Drown me

I’m working at it… I’m trying… I’m releasing…. I’m breathing…

Life has been breaking me down at every angle and I am forcing myself to stay afloat.

But what if I didn’t? What if I allowed for the water to over take me and drown me thoroughly?

Would it change who I am? At my core, would I finally be able to not feel as much as I do?

To not hurt and feel abandoned by my own emotions is probably a gift I won’t ever receive. But I could try… I could try to hold on to consciousness if there was something to hold on to.
But I’m realizing there isn’t.

It’s just me and the storm, the river rising into my lungs and forcing my heart to beat faster and harder, the anxiety dripping all over me from head to toe.

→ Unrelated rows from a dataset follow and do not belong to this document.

Estimates, from a fitted model

For each compound: ML-estimated static permittivity; ML-estimated modulus of rigidity [GPa]; ML-estimated θ_D [K]
BeC2O2 is 4.24, 30, 547
NbTiLuO$_{6}$ is 24.4, 74, 464
Sr2Zr2MnO7 is 24.7, 74, 485
CuIOF (P2$_{1}$2$_{1}$2$_{1}$) is 8.8, 17, 203
Gd$_{3}$NbS$_{0.05}$O$_{6.95}$ is 26.8, 73, 418
NaCoCl3 is 6.1, 9, 212
ZnTa$_{2}$Ca$_{3}$O$_{9}$ is 29.4, 70, 430
CsF$_{3}$ (cesium trifluoride) is 6.2, 5.7, 144
Cd4SbB3O10 is 12.5, 32, 345
V$_{3}$Ba$_{5}$BrO$_{12}$ is 11.5, 28, 306
CsRb(NO3)2 is 4.78, 6.8, 186
SnMgP$_{2}$ is 10.8, 28, 346
Al$_{0.77}$In$_{0.23}$N is 9.7, 100, 707
C$_{2.9}$O$_{0.1}$Br is 4.53, 6.1, 186
Ba$_{1.98}$K$_{0.02}$YbNbCe$_{0.018}$O$_{6.036}$ is 34.1, 71, 399
MgSr$_{3}$P$_{2}$O$_{9}$ (P-3m1) is 11.2, 61, 514
TeCl$_{6}$ is 4.65, 4.5, 137
NbGdSr$_{2}$O$_{6}$ (I4/m) is 33.1, 65, 421
Mg3Cr6Fe2S15 is 13.7, 35, 377
NaFe(SO$_{4}$)$_{2}$ (sodium iron(III) sulfate) is 8.5, 31, 436
BaTiV2Te8 is 17.9, 14, 161
NdYbS$_{3}$ is 19.3, 36, 273
Co$_{2}$TaScO$_{6}$ (R3) is 19.2, 78, 491
LiInGeMo$_{2}$O$_{10}$ is 11.6, 37, 379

ML-r2SCAN predicts that the (001) face of Mn2MgSe3 in Immm (from the bulk band edges) has a CBM depth below vacuum of 3.37 eV.

ML-HSE06 gives the (100) surface of La2ZnPtO6 in C2/m (from the bulk band edges) a CBM depth below vacuum of 1.99 eV.

ML-HSE06 gives the (010) face of C16H14N2O4Pb in C2/c (from the bulk band edges) a CBM depth below vacuum of 2.71 eV.

ML-HSE06 predicts that the (20-1) face of Y3ONSe2 in C2/m (from the bulk band edges) has a CBM depth below vacuum of 2.84 eV.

It’s just me and I’m not enough.

Not enough of a reason to hold on.

Saying it out loud, it seems silly, how could I not be enough? I am all the things I’ve always wanted except one. How could that one thing equate all the good I am to nothing.

I don’t know.

Sadly, I don’t.

But I equate the numbers to 0. To nothing. Because that is the worth I have given myself.
And no one has ever told me different, at least no one that mattered.

So I’m choosing to drown in my sorrow, in my inability to feel loved, in my desire for more, without the comprehension of how to accept it when I receive it. I will drown it all out in the river that flows through me.

But once I’ve drowned, who will emerge from the waters?

Who will I become? When I’ve decided that my value is worth more than words a person can provide to me, when I’ve buried this anxious side who’s empty, when the river has taken all the parts of me that made me… me… Who will I be?

I guess you’ll have to wait and see.